A Big Decision
I’ve had a break of more than two years. I think I needed that break. Stopping was a difficult decision to make especially because of the length of time weight training had been a part of my life.
My dad introduced me to proper old school weight training in the very early 80’s. He came from a physical education background and he passed on a desire for physical fitness that has never left me. With my daughter’s request yesterday to join me for a workout (she’s 12) the circle is complete!
I’ve watched the growth of the world of training and bodybuilding and I’ve seen it develop and evolve over the years. I’ve trained in some great gyms and I’ve trained in the garage at home; I’ve trained with inspirational people and I’ve trained alone. I’ve trained in the evenings and I’ve trained before the sun came up. Training has been a huge part of my life for so long.
In the early days we idolised Schwarzenegger in his prime. We saw those incredible pioneering physiques, just enough chemical help to push the boundaries of human development whilst avoiding the bloated freaky (just my opinion, right!) looks the top bodybuilders achieve these days. Lots of those originals are no longer with us sadly…(maybe those steroids weren’t quite as safe long term as we’re taught – but that’s a conversation for another day!) but they set us a goal to aspire to. We collected the magazines, we read every article and we nearly killed ourselves trying to copy those workouts!
Time for a change.
So, weight training, diet, fitness and sports of all kinds have been part of my daily existence until two years ago I stopped. It was as much a decision related to my mental state as it was to just taking a break. If all you do is think about training and food, your body composition and fit your life around that it can be a bit counter-productive to say the least. So the decision to stop wasn’t easy but it felt right.

#### What needs to be done
According to the text, who introduced the writer to old-school weight training?

#### Data records
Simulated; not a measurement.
{"formula": "Ba2YTaO6", "space_group": "Fm-3m", "property": "doping limits", "method": {"name": "r²SCAN supercells of the charged native defects, at one k-point, corrected for their size, and set against HSE06's band edges", "program": "VASP 6.6.1, with our DFT code for the band edges and the permittivity, and pydefect 0.10.1 for the correction", "known_error": "Where two crystals' limits differed by 0.75 eV or more, the one with the lower value had reached the higher measured carrier density in 26 of 26 p-type pairs, mostly against three oxides, and 36 of 47 n-type ones, and in wide gaps the limits can be too hopeful by 0.7 eV or more."}, "notes": ["A limit is the Fermi level at which the first of these native defects costs nothing, and says nothing of whether a dopant dissolves or is shallow.", "The remaining notes are on the crystal's structure and ground state.", "In a wide-gap oxide of Ti, V, Nb, Ta, Mo or W, the gap in r²SCAN is typically 0 to 15% below the measured edge of absorption, by our tests."], "caution": "Some of these results are doubtful; see the notes after them.", "values": {"host_band_gap_eV": 4.96, "p_type_limit_above_valence_band_eV": 1.11, "n_type_limit_below_conduction_band_eV": 0.07, "growth_for_these_limits": "the best for each doping"}, "structure": {"cell": {"a": 8.458}, "sites": [["Ba", "8c", 0.25, 0.25, 0.25], ["Y", "4a", 0, 0, 0], ["Ta", "4b", 0.5, 0.5, 0.5], ["O", "24e", 0.2643, 0, 0]], "relaxed_in": "r²SCAN", "starting_structure": "a calculated one from the Materials Project"}, "ground_state": {"method": "r²SCAN", "program": "our DFT code", "energy_above_hull_meV_per_atom": 0, "magnetic_order": "none"}, "notes_on_the_results": {"notes": ["The perfect crystal gains by a distortion that a defect or a carrier set off in another calculation, so it is probably unstable at 0 K, and these numbers are for the undistorted form.", "The limits are from vacancies of Ba, Y, Ta and O; interstitial Ba, Y, Ta and O; the antisites O on Ba, O on Y, O on Ta, Ba on O, Y on O, Y on Ba, Ta on O, Ta on Ba, Ta on Y, Ba on Y and Y on Ta. Net charges are in brackets, with any spin. With its electrons paired, each is taken at its usual charges, or, if it has none, at growing charges of both signs, up to one that is too great for it, and beyond 4 only as far as its ions' full charges lead. Unpaired electrons are tried where one of those states has a level for them. A listed state needn't be the defect's stable one anywhere in the gap, and at a high charge may include carriers that the host traps beside it. The supercell has 60 atoms, and its images lie 10.4 Å apart. There, at one mean-value k-point, away from Γ, VASP relaxed 107 defect structures with PBEsol, and then, with r²SCAN, each defect's best at each charge that it held. A relaxation stops, often at its first step in the second functional, once it is predicted to gain under 4 meV more in the first or 8 meV in the second, and that gain is counted. One that runs out of steps may have up to 50 meV left. The size correction (after Kumagai and Oba) uses a static permittivity of 44.", "Aligned by the mean electrostatic potential, HSE06's valence-band top lies 0.72 eV below r²SCAN's, and its conduction-band bottom 0.28 eV above r²SCAN's, whose gap is 3.96 eV with the supercell's settings. These values leave out spin–orbit coupling, which narrows the ground state's gap by 0.07 eV. HSE06 can make a gap this wide too narrow, and both limits too hopeful. In our tests the limits were up to 0.7 eV too hopeful in main-group oxides and nitrides, and the gaps fell shortest in salts, while those of titanates and a tantalate were about right. The chemical potentials are bounded by the crystal's competing phases, calculated in our DFT code with r²SCAN at 0 K, and by O₂ at 1000 K and 1 bar, with free energies from CODATA and the NIST-JANAF tables. Any lower form of its own formula is ignored.", "p-type limit: 1.11 eV, counted from the valence-band top into the gap. With the Fermi level there, Ta on Y (2+) costs nothing. This is in the growth that favours p-type doping most, with chemical potentials, counted from the elements at 0 K, of −4.42 eV for Ba, −8.14 eV for Y, −11.18 eV for Ta and −1.10 eV for O, in equilibrium with O₂ gas at 1000 K and 1 bar, solid BaO from the Materials Project and solid BaY₂O₄ from the Materials Project.", "In that growth, with the Fermi level at the valence-band top, the formation energies, in the order in which the donors would pin it, are −2.22 eV for Ta on Y (2+), −1.72 eV for the O vacancy (2+), 0.33 eV for Ta on O (7+), 1.35 eV for Y on O (5+), 1.89 eV for interstitial Ta (5+), 1.64 eV for Ba on O (4+), 3.07 eV for Ta on O (6+, spin 1/2), 1.64 eV for interstitial Y (3+), 0.67 eV for Y on Ba (+), 2.22 eV for Ta on Ba (3+), 3.87 eV for Y on O (4+, spin 1/2), 4.32 eV for interstitial Ta (4+, spin 1/2), 5.99 eV for Ta on O (5+), 1.61 eV for the O vacancy (+, spin 1/2), 5.57 eV for Ba on O (3+, spin 1/2), 4.11 eV for interstitial Ba (2+), 9.00 eV for Ta on O (4+, spin 1/2), 7.16 eV for Y on O (3+), 2.60 eV for Ta on Y (+, spin 1/2), 5.44 eV for Ta on Ba (2+, spin 1/2), 5.83 eV for interstitial Y (2+, spin 1/2), 12.27 eV for Ta on O (3+, spin 1), 9.52 eV for Ba on O (2+, spin 1), 5.35 eV for O on Y (+), 11.23 eV for Y on O (2+, spin 1/2), 15.96 eV for Ta on O (2+, spin 1/2), 8.88 eV for interstitial Ba (+, spin 1/2), 13.85 eV for Ba on O (+, spin 1/2), 15.71 eV for Y on O (+) and 19.89 eV for Ta on O (+, spin 2). Ta on Y (2+) has 6 O at 2.03 Å, where Y had 6 O at 2.24 Å.", "n-type limit: 0.07 eV, counted from the conduction-band bottom into the gap. With the Fermi level there, the Ba vacancy (2−), the Y vacancy (3−) and Y on Ta (2−) cost nothing. By HSE06's edges that is too near the edge to tell whether n-type doping is hindered. This is in the growth that favours n-type doping most, with chemical potentials, counted from the elements at 0 K, of −0.80 eV for Ba, −2.01 eV for Y, 0.00 eV for Ta and −5.19 eV for O, in equilibrium with elemental Ta.", "In that growth, with the Fermi level at the conduction-band bottom, the formation energies, in the order in which the acceptors would pin it, are −0.13 eV for the Ba vacancy (2−), −0.20 eV for the Y vacancy (3−), −0.13 eV for Y on Ta (2−), 1.42 eV for O on Ba (4−), 2.72 eV for the Ta vacancy (5−), 1.27 eV for interstitial O (2−), 3.59 eV for O on Ba (3−, spin 1/2), 5.55 eV for the Ta vacancy (4−, spin 1/2), 8.39 eV for O on Ta (5−), 5.87 eV for O on Y (3−), 1.97 eV for Ba on Y (−), 8.24 eV for Ta on O (3−), 11.16 eV for Ba on O (4−), 11.34 eV for O on Ta (4−, spin 1/2), 5.80 eV for O on Ba (2−), 10.18 eV for Y on O (3−), 10.90 eV for Ba on O (3−, spin 1/2), 3.66 eV for Y on Ta (−, spin 1/2), 3.72 eV for interstitial O (−, spin 1/2), 8.01 eV for Ta on O (2−, spin 1/2), 13.69 eV for O on Ta (3−), 9.29 eV for O on Y (2−, spin 1/2), 9.68 eV for Y on O (2−, spin 1/2), 10.82 eV for Ba on O (2−), 16.32 eV for O on Ta (2−, spin 1/2), 8.16 eV for Ta on O (−, spin 1), 9.84 eV for Y on O (−), 10.58 eV for Ba on O (−, spin 1/2), 13.01 eV for O on Y (−) and 19.75 eV for O on Ta (−, spin 1). Where a defect costs more at a greater charge, by these energies it never takes that charge with the Fermi level in the gap. For O on Y (5−), a lower form of O on Ta (5−), O on Ta (7−) and O on Ta (6−) there is only a rough estimate from PBEsol, by which each would pin the Fermi level later. Around the Ba vacancy (2−), its 12 nearest O (at first 2.99 Å away) move about 0.15 Å outwards.", "O on Ba (2+), O on Ba (+), O on Y (3+), O on Y (2+) and O on Ta (+) are left out, since each doesn't hold that charge here, and takes electrons from the valence band or from distant atoms. Whether a defect holds a charge was tested only in PBEsol or r²SCAN, so a state that is left out might be held with the Fermi level between r²SCAN's band edge and HSE06's. A hole or an electron in a wide orbital that is made of a band's own states is taken to move with that band's edge from r²SCAN to HSE06. The formation energies above include that change, which is 0.28 eV for interstitial Ba (+, spin 1/2), 0.57 eV for Ba on O (2−), 0.57 eV for Ba on O (4−), 0.28 eV for Ba on O (−, spin 1/2), 0.28 eV for Ba on O (3−, spin 1/2) and 0.57 eV for Y on O (3−).", "Another form of this crystal is 1 meV per atom lower, so this one may be unstable to a distortion that this supercell can't hold."]}, "run_times": {"this_property": ["Our DFT code, HSE06 single point (10 atoms, 4×4×4 k-mesh): 15 s on 16 vCPUs (AMD EPYC).", "Our DFT code, r²SCAN single point with band energies (10 atoms, 5×5×5 k-mesh, bands at 4 k-points): 6 s on 4 vCPUs (AMD EPYC).", "Our DFT code, r²SCAN DFPT Γ-point phonons, permittivity and Born charges with their ground state (10 atoms, 4×4×4 k-mesh, further k-points of its own for the field's response): 40 s on 4 vCPUs (Intel Xeon).", "pydefect, finite-size charge corrections, 175 runs: 1 to 4 s each on 4 vCPUs, summing to 6.9 min.", "Its runs, timed or not, include those on the perfect crystal, and any on an element, but not those behind its hull of competing phases."]}}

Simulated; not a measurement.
{"formula": "ZnSnP2", "space_group": "I-42d", "property": "relaxed structure and ground state", "method": {"name": "B3LYP", "program": "dft", "in_general": "The crystal is relaxed with density functional theory in a plane-wave PAW code, using B3LYP, a hybrid functional that was fitted to molecules, with a fifth of exact exchange, with spin. DFT starts from a learned potential's guess (PET-MAD or PET-OMat) where that lies near the starting structure, and from the starting structure too where the guess goes far. A few collinear magnetic orders are tried wherever a moment survives, and the relaxation keeps the starting symmetry unless such an order lowers it. All this is at 0 K, for perfectly ordered crystals, without zero-point energy, spin–orbit coupling, a Hubbard U or long-range dispersion forces. Here r²SCAN relaxes each crystal first and searches its magnetic orders. B3LYP then relaxes it again on a coarser k-mesh, and its energy is corrected to the usual mesh by the change that r²SCAN shows between the two. In HSE06, where we tested it, that leaves an error of about 2 meV per atom in an insulator, and up to 20 in a metal. Where both functionals give a crystal no moments and a gap of over 0.15 eV, and r²SCAN shows that the coarser mesh displaces its structure, that is corrected in the same way."}, "values": {"volume_Å3_per_atom": 23.78, "density_g_per_cm3": 4.29, "formation_energy_eV_per_atom": -0.286, "band_gap_eV": 1.62, "least_direct_gap_eV": 1.62, "magnetic_order": "none"}, "structure": {"cell": {"a": 5.752, "c": 11.5}, "sites": [["Zn", "4a", 0, 0, 0], ["Sn", "4b", 0, 0, 0.5], ["P", "8d", 0.2329, 0.25, 0.125]], "relaxed_in": "B3LYP", "starting_structure": "a calculated one from the Materials Project", "before_relaxation": {"space_group": "I-42d", "cell": {"a": 5.648, "c": 11.324}, "sites": [["Zn", "4a", 0, 0, 0], ["Sn", "4b", 0, 0, 0.5], ["P", "8d", 0.2286, 0.25, 0.125]]}}, "notes_on_the_results": {"notes": ["Relaxed ZnSnP₂: space group I-42d, 8 atoms in the primitive cell, 23.78 Å³ per atom, 4.29 g/cm³", "Neighbours: Zn has 4 P at 2.44 Å [ZnP₄ tetrahedron]. Sn has 4 P at 2.55 Å [SnP₄ tetrahedron]. P has 2 Zn at 2.44 Å and 2 Sn at 2.55 Å.", "Formation energy: −0.286 eV per atom, from hcp Zn (space group P6_3/mmc), grey Sn (space group Fd-3m) and black P (space group Cmce; measured enthalpies usually start from red P or else from white P, which lies higher).", "Magnetism: no moments.", "r²SCAN had relaxed the crystal to 22.60 Å³ per atom.", "Band gap (B3LYP): 1.62 eV, direct, at Γ. On this structure r²SCAN's gap is 1.01 eV, and direct."]}, "run_times": {"this_calculation": ["r²SCAN single point, 4 runs (8 atoms): from 4 s (32 k-points) to 30 s (75 k-points, spin-polarised) on 4 vCPUs, summing to 54 s.", "r²SCAN relaxation (8 atoms, 75 k-points, 4 steps): 18 s on 4 vCPUs (Intel Xeon).", "B3LYP relaxation (8 atoms, 32 k-points, 5 steps): 2.0 min on 16 vCPUs (Intel Xeon).", "r²SCAN single point with band energies, 2 runs (8 atoms, 75 k-points): 7 s (bands at 13 k-points) and 9 s (bands at 49 k-points) on 4 vCPUs (AMD EPYC).", "B3LYP single point with band energies (8 atoms, 75 k-points, bands at 4 k-points): 55 s on 16 vCPUs (AMD EPYC).", "Together these used 52 vCPU-minutes."]}}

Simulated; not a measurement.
{"film": "Al3Ti", "face": "Al₃Ti(110)", "precursor": "Ti(N(CH3)2)2Cl2", "co_reactants": ["AlI3", "H2"], "about": "A calculated cycle of thermal atomic layer deposition (ALD), in growth on one face of the film itself, so it says nothing of nucleation on another material. Its values are calculated, and use a measurement only where they say so. The precursor and the process may never have been tried, and volatility wasn't calculated. * marks an adsorbed species, (g) a gas and (s) a solid. Formulas show which atoms are joined, and no multiple bonds.", "caveat": "In rev-vdW-DF2's tests of this slab with Cl, CO and an adatom, a finer k-mesh than the energies' moved an energy of adsorption by up to 0.03 eV (1.9%), a wider cell (where the site was the same) by 0.007 eV (0.5%), and more held layers by 0.07 eV (4.5%), where the percentages are of those energies' mean size.", "series": ["Thermal ALD on Al₃Ti(110) with AlI3 and then H2, in which the metal's precursor changes", "Thermal ALD on Al₃Ti(110) from Ti(N(CH3)2)2Cl2, in which the co-reactant changes", "Thermal ALD from Ti(N(CH3)2)2Cl2 and AlI3 and then H2, in which the film or its face changes"], "conditions": "Ti(N(CH3)2)2Cl2 at 10 Pa for 2 s, then AlI3 at 100 Pa for 10 s, then H2 at 100 Pa for 10 s, each followed by 5 s in vacuum. Single AlI3 units are in equilibrium with larger molecules, which are taken to land as such units with no barrier.", "method": {"slab": "The slab was cut from the crystal at rev-vdW-DF2's lattice (a = 3.833, c = 8.610 Å), and is 8.1 Å thick, with its lowest 57% of atoms held and Al outermost. In rev-vdW-DF2 it had the lowest surface energy of 23 endings of 9 low-index faces that aren't polar, each in its smallest cell, at chemical potentials midway between those of the film's equilibria with its two neighbouring solids.", "dft": "Plane-wave PAW DFT in our DFT code. Each adsorbed fragment and each step was calculated alone on a slab about 11 to 14 Å wide. Learned potentials proposed poses and paths, and rev-vdW-DF2 gave the structures and the adsorbates' harmonic vibrations. r²SCAN+rVV10, optB88-vdW and RPBE are single points on those. optB88-vdW is close kin to rev-vdW-DF2, so their agreement shows little. RPBE has no dispersion, and can leave a molecule unbound on those structures, which acts as a false barrier to its landing, so its kinetics means little for bulky precursors.", "network": "The steps were listed by rule: the loss of each ligand, the scissions of small fragments, chosen transfers of H and of ligands, and the ways to volatile products. A step outside that list may be faster. A metal complex or silane that any of our cycles doses is taken only in the pose in which it lands, even where a step makes it on the face. Some have a form that is lower by 0.2 to about 2 eV, so such a step can be far too slow. A larger ligand breaks down only by the one or two routes that a rough search with the learned potential PET-MAD found easiest, and takes H in one order. That choice matters: for one Ru precursor, adding other cycles' carbon fragments cut the growth 7 to 600 times, and the precursor's own deposition thousands of times. The co-reactant by itself runs on all this cycle's steps, which depend on the precursor's ligands, so its own deposit, and whether growth counts as self-limited, can differ greatly between cycles on one face.", "rates": "Harmonic transition-state theory, on the adsorbates' own modes less a saddle's lowest, with those under 50 cm⁻¹ raised to that, and ideal gases with their full entropy. There's no tunnelling, and equivalent paths count once. Diffusion and a molecule's landing in its adsorbed state are assumed to have no barrier. An atom joins or leaves a solid, with no barrier, as a bare adatom. On a flat face a lone one usually lies well above the solid, so the last ligand may leave more easily at a real step or island. A metal atom can also do so with one of the face's O, as at a kink, and in a further run with one halogen. Either can give etching, which may or may not be real. Where DFT's layers of a compound film's own elements, or of Al or Zn, gather into islands, atoms also pass straight between those and the solids, which can speed etching as well as growth, though a step's values are a lone adatom's. Other atoms first have to leave theirs.", "simulation": "Our own mean-field rate equations, with 15 sites a nm² and nothing fitted to measurements, ran from the clean face until the cycles repeated, or for 20 to 100 cycles. A longer run, or shorter time steps, can change an outcome, even one that isn't marked as still changing. By-products never return, one with a metal, Si or B but no C or H leaves no faster than its vapour pressure in that functional allows (where it isn't also a reactant, and the calculated solids and 100 Pa of O2 can make it up; RPBE's is often many powers of ten above the others', and can give false etching), and the face keeps its structure. In a cycle, residues stay on top and block the face, and a solid that their chemical potentials favour is only noted. The precursor was also run by itself, on the steps that all its cycles on this face share, and once more with its metal's carbides, nitrides, oxides and phosphides free to grow and one atomic layer of the film within reach. Any carbon of its own can also become graphite, with no barrier, in a third such run, and in no other. No other solid has a surface of its own, so the model can miss the growth of an oxide that ends a real window. The metal and each calculated compound of the film's two elements can grow, with no barrier to nucleation or to mixing, though a bare metal atom reaches a compound only through its pure solid, and one atomic layer of the earlier film can react in each cycle, or in the whole of a reactant's run by itself. Many windows rest on that depth: with four layers, the growth or the precursor used moved by over 10%, at the usual dose or a hundredfold one, at 59% of 1,936 points in compounds' windows in rev-vdW-DF2. A gas whose solids weren't calculated is assumed to have another halide's vapour pressure: TiI3 takes TiBr3's and TiI4 takes TiBr4's. In rev-vdW-DF2 at 300 °C, 37 pairs of one metal's like chlorides, bromides and iodides, of which at least one was under 100 Pa, differed by a mean 0.8 powers of ten (6% of the free energy of vaporisation), and Mo's and Rh's fluorides by up to 4.", "crowding": "A fragment's binding weakens as in DFT's layers of it, or of one with the same two or more atoms other than H, and steeply beyond the densest, which a small cell can make too sharp for a large ligand. Any other, and NH3, is raised by the layer's spreading pressure times its van der Waals footprint, and if it's volatile by at most its binding. A gas with a calculated vapour pressure counts as volatile above 1e-4 Pa, a sharp switch 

zero-point and 300 K vibrations. The channel's edges are HSE06's at r²SCAN's lattice, with the valence edge raised as spin–orbit coupling raises r²SCAN's. The code is our DFT code, but for the channel's lattice and spin–orbit shift and the glass's ε∞, which are VASP's.", "check_against_measurements": {"summary": "This method failed its check, against internal photoemission from one group on 12 channels and photoemission from seven groups on silicon. Between channels, a change in the insulator's conduction edge over the channel's valence edge was 0.68 eV off (root mean square), where 0.5 was allowed and predicting no change gives 0.70. A change of insulator was 0.69 eV off for electrons, against 0.64, and 0.87 for holes, against 0.92. Without silica, both were about twice as far off as predicting no change. Against internal photoemission, the conduction edges of insulators other than silica lay 0.5 eV too low on silicon, on average, and 0.5 eV too high on germanium. Barriers for holes were 0.7 eV too high on average, and Al₂O₃'s and HfO₂'s on silicon 0.9 to 2.3 eV too high. Nine of the alloy channels weren't compared, SiGe among them. The channel's gap, which the barrier for electrons subtracts, is unchecked, as are the density, the permittivity and the bonds.", "properties": {}}, "caveats": ["The potential feels no long-range field, and it sets where the ions near the interface end up, and so the interface's dipole. Melting eight pairs again in r²SCAN moved their mean barriers by up to 0.7 eV, and the standard errors leave that out.", "A stack has a gap if r²SCAN gives it over 0.3 eV at its one k-point. The others are averaged in, and the mean is unsound if they are the majority.", "By our own rule, a cell is partly crystallised if its cations' strongest Bragg peak is over half a perfect crystal's. Glassy ones have 0.15 to 0.4 of it, and some lie between.", "The hybrid's gaps of these glasses can miss those of real films by about 2 eV either way. Silica's is 9.9 eV against a measured 8.9 (Afanas'ev and Stesmans, 2000)."], "this_stack": {"electron_barrier_ev": 2.818, "hole_barrier_ev": 1.359, "r2scan_gap_at_one_k_point_ev": 2.671}, "mean_of_all_stacks": {"electron_barrier_ev": 2.408, "hole_barrier_ev": 1.769, "percent_with_a_gap": 100.0}, "partly_crystallised": false, "strongest_bragg_peak_of_the_cations": 0.42, "mean_atom_of_the_channel_faces": {"bonds_to_insulator_anions": 2.05, "bonds_to_insulator_cations": 0.0, "bonds_along_the_face": 0.0, "share_with_under_four_bonds": 0.0}, "largest_force_left_ev_angstrom": 0.039, "quench_ps": 14.1, "structure_from_learned_potential": {"lattice_angstrom": [[8.708, 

["O", 0.9999, 0.508, 0.9649], ["O", 0.4282, 0.3606, 0.7519], ["O", 0.5025, 0.0924, 0.8492], ["O", 0.5189, 0.3148, 0.8095], ["Al", 0.9957, 0.2024, 0.935], ["Al", 0.2899, 0.5369, 0.8195], ["N", 0.1071, 0.4621, 0.8023], ["Ta", 0.711, 0.5157, 0.6628], ["Ta", 0.0437, 0.1, 0.761], ["N", 0.0679, 0.8677, 0.6862], ["O", 0.5047, 0.4882, 0.8667], ["N", 0.1556, 0.6939, 0.9112]]}, "definitions": "The barrier for holes is the channel's valence edge less the insulator's, and that for electrons is the insulator's conduction edge less the channel's. By our own rule, the glass's valence edge passes over one filled level for every 20 anions, which in oxides usually puts it 0.2 to 0.7 eV under the highest, and with nitrogen can put it further. Its conduction edge passes over up to as many empty levels that are spread over fewer than ten atoms.", "run_times": ["r²SCAN and HSE06 on the channel's crystal (8 atoms): 8 s on 16 vCPUs (Intel Xeon).", "melt, quench and vibrations of the glass with PET-MAD, 6 runs (107 atoms): 2,196 to 2,547 s each on 4 vCPUs (AMD EPYC).", "r²SCAN relaxation of the glass in the DFT code, 6 runs (107 atoms): 166 to 390 s each on 16 vCPUs (AMD EPYC, Intel Xeon).", "levels of the glass in the DFT code, once with HSE06 and twice with dielectric-dependent PBE0, 6 runs (107 atoms): 155 to 775 s each on 16 vCPUs (AMD EPYC, Intel Xeon).", "melt and quench of the insulator on the channel with PET-MAD, 10 runs (286 atoms): 1,105 to 1,803 s each on 16 vCPUs (AMD EPYC).", "r²SCAN relaxation of the stack in the DFT code, 10 runs (382 atoms): 246 to 665 s each on 16 vCPUs (Intel Xeon)."]}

#### Your solution
The writer's dad.